Journal of Law and Policy


The Equal Credit Opportunity Act (“ECOA”) prohibits credit discrimination because of sex, marital status, race, age, and other personal attributes. Congress enacted the ECOA in 1974 to eliminate unfair lending practices that inhibit equality in the credit industry. Recently, the Consumer Financial Protection Bureau (“CFPB” or “Bureau”) sued several automobile financiers and alleged ECOA violations in the various complaints; the resulting settlements became controversial when critics questioned the CFPB’s use of an evidentiary standard known as “disparate impact” to support its discrimination claims. While plaintiffs may use disparate impact theory to prove unintentional discrimination, they may also use another analytical framework called “disparate treatment” to prove intentional discrimination.
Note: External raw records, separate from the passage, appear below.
clean Si(100)-p(2×2) buckled-dimer surface after addition of 3.4 HCl per nm², recoil ejection of SiCl from the surface, kick along the outward normal to the group SiCl as a whole, which has 3 Si-Si bonds to the surface and whose Si lies 1.95 Å below the highest atom, 1.18 nm² cell at 0 K, one trajectory after a recoil of 10.13 eV by r²SCAN molecular dynamics -> maximum restoring force on SiCl 4.95 eV/Å, SiCl displacement along the outward normal at peak force 1.18 angstrom, SiCl exit angle relative to the normal as it clears the surface 24 deg, lateral kinetic energy of SiCl as it clears the surface 0.14 eV, kinetic energy of the SiCl group about its centre of mass as it comes free 0.34 eV, slab KE as the SiCl fragment clears the surface 1.16 eV
amorphous In-Ga-Zn oxide (In:Ga:Zn = 4:1:1), In atom (with a share of the trapped electrons; neighbours O at 2.07, 2.10 and 2.19 Å; nearest metal In at 2.98 Å; 1.69 Å from the defect) at an O vacancy (charge 0; the missing O was bonded to 4 In; nearest metals In at 1.7 Å, In at 1.9 Å, In at 2.4 Å, In at 2.7 Å and In at 3.5 Å) by r2SCAN (remark: not checked against measurements; a learned potential made the glass; with the core hole its sign may differ) -> initial-state In 1s binding energy relative to the average for indium in the defect-free film 0.67 eV, initial-state contribution to the In 1s binding energy shift, referenced to the same atom with no defect present 0.71 eV
Ta in place of one Ru atom in the top plane of the Ru(10-10) surface by rev-vdW-DF2 (remark: this method missed its lab check on pure metals) -> substitution energy of Ta for Ru relative to bulk Ta and bulk Ru -1.06 eV, seg. energy (ref. like site at depth 4.6 Å, negative favors this site) -0.31 eV
gas-phase reaction InCl2(OPh) → InCl2 + OPh by CCSD(T)//PBE0-D3(BJ) (remark: not checked against measurements) -> BDE_298 223.2 kJ/mol
(010)-oriented β-Ga2O3 with a hydroxylated surface (5.8 terminal and 5.8 bridging OH/nm² before exchange) on which fluorine has displaced 5.8 OH/nm², reaction OH(surface) + HF(g) → F(surface) + H2O(g), 1.37 nm² cell by HSE06//r²SCAN+rVV10 (remark: not checked against measurements) -> mean differential reaction energy over the range from zero to this coverage -0.32 eV, average ΔE of reaction over the coverage range from 2.9 per nm² to the present coverage -0.21 eV
4H-SiC, cobalt interstitial defect (Co_i), net spin 2 μB at charge +1 and 1 μB at charge 0, in a metastable form at charge 0 by HSE06 (remark: one charge is never the lowest (negative U); a lower electronic state was found; the carrier changes its orbital on the way; one vibration describes it poorly; such barriers missed their lab check, and real ones can be far lower) -> Eb,n (classical, CC diagram, q = +1 before capture) 0.05 eV, non-radiative electron-capture barrier by Marcus theory, starting from charge state +1 0.02 eV, classical activation energy for hole capture at charge 0, from the CC diagram 2.50 eV, hole capture barrier from Marcus theory (initial charge state 0) 0.49 eV
gaseous Mg(OH)2⁻, doublet, anion of: dihydroxomagnesium by ωB97X-D3(BJ) -> q_Hirshfeld(Mg) -0.02 e, partial charge per OH ligand by Hirshfeld partitioning -0.49 e, net Hirshfeld spin population at the Mg site 0.87, ρ_spin per OH ligand (Hirshfeld) 0.07
bridged organosilica glass (SiCOH) with 25% CH2 and 75% O bridges (simulated as Si32C16O48H32), reaction Si-C + H2 → Si-H + H-C of one molecule with one Si-C bond, at one 1.87 Å bond picked for a low product, with the attacked Si bonded to 2 O and 2 C, and the leaving C to 2 H and 2 Si at angles of 107°, 111° and 116° to the bond by PBE0-D3(BJ) on r²SCAN+rVV10 geometries (remark: not checked against measurements; the glass is a bond-switching model) -> insertion energy of the intact molecule from the gas phase to a site beside the bond in the empty glass -0.15 eV
reaction Al(CH3CH(CH2)CH3)(EtCp)* → Al(EtCp)* + CH3CH(CH2)CH3* on Al/Ni-terminated NiAl(110) by r²SCAN+rVV10//rev-vdW-DF2 (remark: the same calculation in rev-vdW-DF2 missed its lab check) -> transition-state energy relative to the adsorbed reactant 0.31 eV
reaction AgCl(N2)(g) + e⁻ → AgCl⁻(g) + N2⁺(g) + e⁻ by B2GP-PLYP-D3(BJ)//ωB97X-D3(BJ) (remark: not checked against measurements) -> thermodynamic energy threshold E_thr at 0 K 14.61 eV
amorphous-phase InGaZnO4, 11 O atoms (those within 4 Å of the defect) at an O vacancy (charge +2; the missing O was bonded to 3 In and 1 Ga; nearest metals In at 2.2 Å, Ga at 2.2 Å, In at 2.4 Å, In at 2.9 Å and Zn at 3.5 Å) by r2SCAN (remark: not checked against measurements; a learned potential made the glass; without the cell's charged background, about 0.2 eV higher per unit of positive charge) -> mean initial-state ΔEB(O 1s) relative to the same atoms with no defect 0.14 eV
free-standing (100) slab of monoclinic (P21/c) ZrO2 with 6 cation layers, with 1 × (O replaced by NH) on each face per 28 Å² cell by r²SCAN+rVV10 (remark: not checked against measurements) -> average bond length in cation layer 1 from the surface (averaged over both surfaces) 2.105 angstrom, average bond length in cation layer 2 from the surface (averaged over both surfaces) 2.150 angstrom, average bond length in cation layer 3 from the surface (averaged over both surfaces) 2.144 angstrom
SiHF3 on Ni-terminated δ-Ni2Si(100), indexed with b < a < c by rev-vdW-DF2 (remark: this method missed its lab check on binding energies; some starts fell apart, so it may be short-lived) -> Gibbs free energy change on adsorption (harmonic) at 200 °C and 10 Pa 0.15 eV, Gibbs free energy change on adsorption (harmonic) at 300 °C and 10 Pa 0.40 eV, Gibbs free energy change on adsorption (harmonic) at 400 °C and 10 Pa 0.64 eV
SiMe2(NMe2)2 adsorbed on α-cristobalite SiO2(101) with 4.9 Si-CH3 per nm², coverage 0.61 per nm², intact by rev-vdW-DF2//r²SCAN+rVV10 (remark: not checked against measurements) -> adsorption energy E_ads (negative = exothermic) -0.43 eV
gas-phase reaction TeEt2 → TeHEt + C2H4 by transition-state theory on ωB97M(2)//PBE0-D3(BJ) (remark: not checked against measurements) -> log10 of the HPL rate constant k∞ in s⁻¹ at 200 °C -14.6, log10 of the HPL rate constant k∞ in s⁻¹ at 300 °C -9.6, log10 of the HPL rate constant k∞ in s⁻¹ at 400 °C -6.1
gas-phase reaction Si(CF3)4 → Si(CF3)3 + CF3 by a collision-limit estimate on ωB97M(2)//PBE0-D3(BJ) (remark: not checked against measurements) -> upper-bound log10 k(p→∞) at 200 °C, with k in s⁻¹ -18.2, upper-bound log10 k(p→∞) at 300 °C, with k in s⁻¹ -11.4, upper-bound log10 k(p→∞) at 400 °C, with k in s⁻¹ -6.7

Because disparate impact theory imposes liability on defendants regardless of whether they intended to discriminate or not, critics are skeptical about its validity.This Article explores whether ECOA plaintiffs can use impact analysis to prove lending discrimination claims. This Article argues that from a historical perspective, the decision supports ECOA disparate impact liability. It proposes a legislative reform and urges Congress to amend the ECOA’s text to overtly state what the drafters implicitly understood—that the statute authorizes disparate impact. However, if Congress fails to amend expeditiously, this Article urges the U.S. Supreme Court to follow recent precedent and find that the ECOA authorizes disparate impact liability based on its background.